I looked into TFDF it is really interesting and also when I looked into the examples specifically with regression type. I noticed {'loss': 0.0, 'mse': 4.355661392211914}
I’m wondering if loss is 0, ‘mse’ should also be zero right and it also says that model memorize the training data.
I’m confused here, would you be able to explain why loss is 0.0 ad mse is 4.355661392211914
A loss of 0.0 in TFDF with a non-zero MSE usually indicates overfitting. The model fit the training data perfectly (loss of 0) but isn’t generalizing well (high MSE).
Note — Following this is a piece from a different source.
Simulation summary

crystal & space group & system & functional & remark & ΔE relative to the CsCl-type structure [meV per atom] \\
\hline
B2 VRu & Pm-3m & started as P4/mmm & MS2 & doubtful: it includes the strain energy of another functional's geometry & -0.010 \\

Try regularizing your model or using a validation set to catch this early.
# Evaluate the model on the test dataset.
model_7.compile(metrics=["mse"])
evaluation = model_7.evaluate(test_ds, return_dict=True)
print(evaluation)
print()
print(f"MSE: {evaluation['mse']}")
print(f"RMSE: {math.sqrt(evaluation['mse'])}")
should I ignore that value?
Then how do i get the real train loss and validation loss value to understand model performance?
insp = model.make_inspector()
print(insp.evaluation().loss)
# The full sequence of validation losses is available in the training logs:
print([log.evaluation.loss for log in insp.training_logs()])
For the training logs, the procedure is a bit different:
raw_logs = insp.specialized_header().training_logs.entries
# Prints a list of all training losses
print([log.training_loss for log in raw_logs])
Note that only GradientBoostedTrees models have validation losses and training losses (since only they use a validation dataset). For RandomForests, these losses are either unavailable or computed on the out-of-bag dataset.